Investing.com – Oil prices started the week on an upbeat note on Monday, after Hurricane Irma struck the U.S. southeast with less force than once feared, easing worries that energy demand would be hit hard.
U.S. West Texas Intermediate (WTI) crude futures rose 40 cents, or around 0.9%, to $47.88 a barrel by 3:10AM ET (0710GMT).
The U.S. benchmark tumbled $1.61, or 3.3%, on Friday, reflecting concern over reduced demand as U.S. refineries saw a slow recovery from flooding due to storm system Harvey.
It was the biggest daily loss since July, but prices still ended the week up 19 cents, or 0.4%, to score their first weekly gain in six weeks.
Meanwhile, Brent crude futures, the benchmark for oil prices outside the U.S., tacked on 27 cents, or roughly 0.5%, to $54.05 a barrel.
The global benchmark ended last week with a gain of $1.03, or around 1.9%, after rising to a more than four-month high of $54.87 on Thursday.
Irma hit Florida on Sunday morning as a dangerous Category 4 storm, the second highest level on the five-step Saffir-Simpson scale, but by afternoon as it barreled up the west coast, it weakened to a Category 2 with maximum sustained winds of 110 miles per hour (177 kph).
It is forecast to weaken to a tropical storm over northern Florida or southern Georgia later on Monday.
Prices received another boost amid reports that the Saudi oil minister discussed possibly extending a pact to cut global oil supplies beyond March 2018 with his Venezuelan and Kazakh counterparts on Sunday.
OPEC and other producers, including Russia, have agreed to reduce output by about 1.8 million barrels per day until next March in a bid to reduce global oil inventories and support oil prices.

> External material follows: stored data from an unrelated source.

Values estimated by a neural network for possibly hypothetical materials

When Mo3InLiK2O12 (space group C2/c, no. 15) is calculated with ML-hybrid DFT (HSE06), the optical permittivity ε_opt is 2.95.
When CdCa3Se4 (space group I4/mmm, no. 139) is calculated with ML-DFT (r2SCAN), the r2SCAN high-frequency relative permittivity is 6.12.
When MoBe3N4 (space group Pmn21, no. 31) is calculated with ML-DFT (r2SCAN), the optical permittivity ε_opt is 6.31.
We ran ML-DFT (r2SCAN) on Ti3MnO7 (space group P-1, no. 2) and found that its optical permittivity ε_opt is 6.24.
We ran ML-hybrid DFT (HSE06) on BaNbO2N (space group Pmn21) and found that its optical permittivity ε_opt is 5.77.
We ran ML-r2SCAN0 on MgTeO4 (space group Pnc2) and found that its optical permittivity ε_opt is 3.36.
When HfMgSi2O7 (space group Imma, no. 74) is calculated with ML-DFT (r2SCAN), the optical permittivity ε_opt is 3.42.
When Zr3Sr2O8 (space group C2/m, no. 12) is calculated with ML-PBE0, the optical permittivity ε_opt is 3.42.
Predictions of a model fitted to DFT for real and hypothetical materials (not calculations)

ML-r2SCAN+rVV10 run on K3SbSeS3 (space group R3c) finished: zero-point vibrational energy = 28.5 meV/atom
ML-DFT (r2SCAN) run on Sr8Eu4Ru3PtO24 (space group P21/c) finished: zero-point vibrational energy = 53.0 meV/atom
ML-DFT (r2SCAN) run on LaF3 (space group P63/m) finished: zero-point vibrational energy = 43.7 meV/atom
ML-DFT (r2SCAN) run on YOCl (space group Pnma) finished: zero-point vibrational energy = 48.2 meV/atom
ML-DFT (r2SCAN) run on Ba7RaCa2Pb6O18 (space group Pm) finished: zero-point vibrational energy = 40.3 meV/atom
ML-DFT (r2SCAN) run on LaMnAsO (space group P4/nmm) finished: zero-point vibrational energy = 38.4 meV/atom
ML-r2SCAN+rVV10 run on BiSeBr (space group Pnma) finished: zero-point vibrational energy = 19.1 meV/atom
ML-DFT (r2SCAN) run on V2Mg (space group Fd-3m) finished: zero-point vibrational energy = 39.1 meV/atom
ML-r2SCAN+rVV10 run on TaV2MoSe4 (space group I4) finished: zero-point vibrational energy = 34.2 meV/atom
ML-DFT (r2SCAN) run on RbAg3O2 (space group Ibam) finished: zero-point vibrational energy = 35.2 meV/atom
ML-DFT (r2SCAN) run on SrCo4 (space group Cmcm) finished: zero-point vibrational energy = 29.5 meV/atom
ML-DFT (r2SCAN) run on HfCrGe (space group Pnma) finished: zero-point vibrational energy = 32.2 meV/atom
ML-DFT (r2SCAN) run on BaB2C2 (space group I4/mcm) finished: zero-point vibrational energy = 107 meV/atom
ML-DFT (r2SCAN) run on Zn2Pd3W7O16 (space group P4/mmm) finished: zero-point vibrational energy = 66.0 meV/atom
ML-DFT (r2SCAN) run on Ba3NpAl2Te5PtS3 (space group Cmcm) finished: zero-point vibrational energy = 26.5 meV/atom
ML-r2SCAN+rVV10 run on Mg3CdTe4 (space group P-43m) finished: zero-point vibrational energy = 27.1 meV/atom
ML-DFT (r2SCAN) run on Sn3S8 (space group R-3) finished: zero-point vibrational energy = 38.5 meV/atom
ML-DFT (r2SCAN) run on LaMnSbO (space group P4/nmm) finished: zero-point vibrational energy = 34.6 meV/atom
ML-r2SCAN+rVV10 run on Sc2SnTe4 (space group C2/m) finished: zero-point vibrational energy = 21.5 meV/atom
ML-DFT (r2SCAN) run on LiInW2O8 (space group C2/c) finished: zero-point vibrational energy = 72.1 meV/atom
ML-r2SCAN+U run on CaNd4Mn2CdO12 (space group P21212) finished: zero-point vibrational energy = 60.0 meV/atom
ML-r2SCAN+rVV10 run on Ba3Y2UP6 (space group C2/m) finished: zero-point vibrational energy = 31.6 meV/atom
ML-r2SCAN+rVV10 run on HfSn2Se4 (space group Pbam) finished: zero-point vibrational energy = 22.2 meV/atom
ML-r2SCAN+U run on RaCr3HgPb3F19 (space group P212121) finished: zero-point vibrational energy = 46.1 meV/atom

A further extension for at least three more months beyond March is now being discussed before OPEC meets again in November.

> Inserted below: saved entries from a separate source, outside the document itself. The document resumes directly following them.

Surrogate-model predictions for materials that may not exist (not simulated directly).

Within ML-r2SCAN+rVV10, tetragonal Rb<sub>3</sub>Cd<sub>2</sub>Br<sub>7</sub> in I4/mmm (remark: without LO-TO splitting) is found to have a top optical phonon of 185 cm-1.
Within ML-r²SCAN, the N impurity in Ta at T = 650 K is found to have a free energy of segregation to grain boundaries of -1.28 eV.
amorphous Si78Al22 oxide was studied in ML-r2SCAN+rVV10 (remark: a learned potential made the glass), where its Young's modulus equals 74 GPa.
CdWAsPSe2 in P3m1 was studied in ML-r²SCAN, where its electronic permittivity by r2SCAN equals 13.2.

# Values estimated by a neural network (not calculations)

With ML-HSE06+SOC, we obtain for MgS0.1875Se0.8125/Zn0.4375Cd0.5625Te on In0.25Ga0.75Sb(001) (remark: this method failed a lab check) a valence band offset (first layer relative to the second layer) of -1.60 eV.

formula & symmetry & functional & sunlight absorbed by an opaque piece [%] \\
\hline
Y$_2$ZnSi (yttrium zinc silicide) & Fm-3m, #225 & ML-DFT (r2SCAN) & 46.8 \\
RhBi$_{18}$Co$_2$Zn$_2$Mg & Cm, #8 & ML-DFT (r2SCAN) & 34.6 \\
# Estimates from a network trained on simulations for materials that may not exist (not simulated directly)

With ML-HSE06, we obtain for Mg substituting for Dy in Dy$_2$OS$_2$ [P2$_1$/c] (remark: further charges may be stable; 4f levels left out) a (0/-1) charge transition level below the CBM of 3.22 eV. With ML-r²SCAN, we obtain for W$_4$LaB$_4$ [P4$_2$/n] a figure of merit ρ$_{0λ}$ of 20.4 ×10⁻¹⁶ Ω m². Calculations on AlRhHf [Pnma] with ML-r²SCAN yield a lowest plasma frequency ω$_p$ of 2.85 eV. Calculations on NbLaO$_4$ [Cmc2$_1$] with ML-r²SCAN yield a largest longitudinal piezoelectric charge coefficient of 28.9 pC/N. Calculations on an interstitial Sc atom in Al$_2$HgF$_6$ [Fd$\bar{3}$m] with ML-r2SCAN+rVV10, against HSE06's band edges yield a trap depth of the deepest defect level, relative to the nearest band edge of 1.77 eV. Calculations on Ho2PdSi6 [Amm2] with ML-r²SCAN yield an ε$_2$^inter(0.75 eV) of 44.4. With ML-r²SCAN, we obtain for Co$_7$Mg$_4$Sb$_6$ [Im$\bar{3}$m] an E$_{form}$ (SOC) of -0.11 eV per atom. Calculations on Zn$_3$Au$_4$ [I4/mmm] with ML-r²SCAN yield a spectral reflectance R(λ) at 550 nm of 77.9 %.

In the week ahead, market participants will eye fresh weekly information on U.S. stockpiles of crude and refined products on Tuesday and Wednesday to further weigh what the impact of recent storm activity was on supply and demand.
Oil traders will also focus on monthly reports from the Organization of Petroleum Exporting Counties and the International Energy Agency to assess global oil supply and demand levels. The data will give traders a better picture of whether a global rebalancing is taking place in the oil market.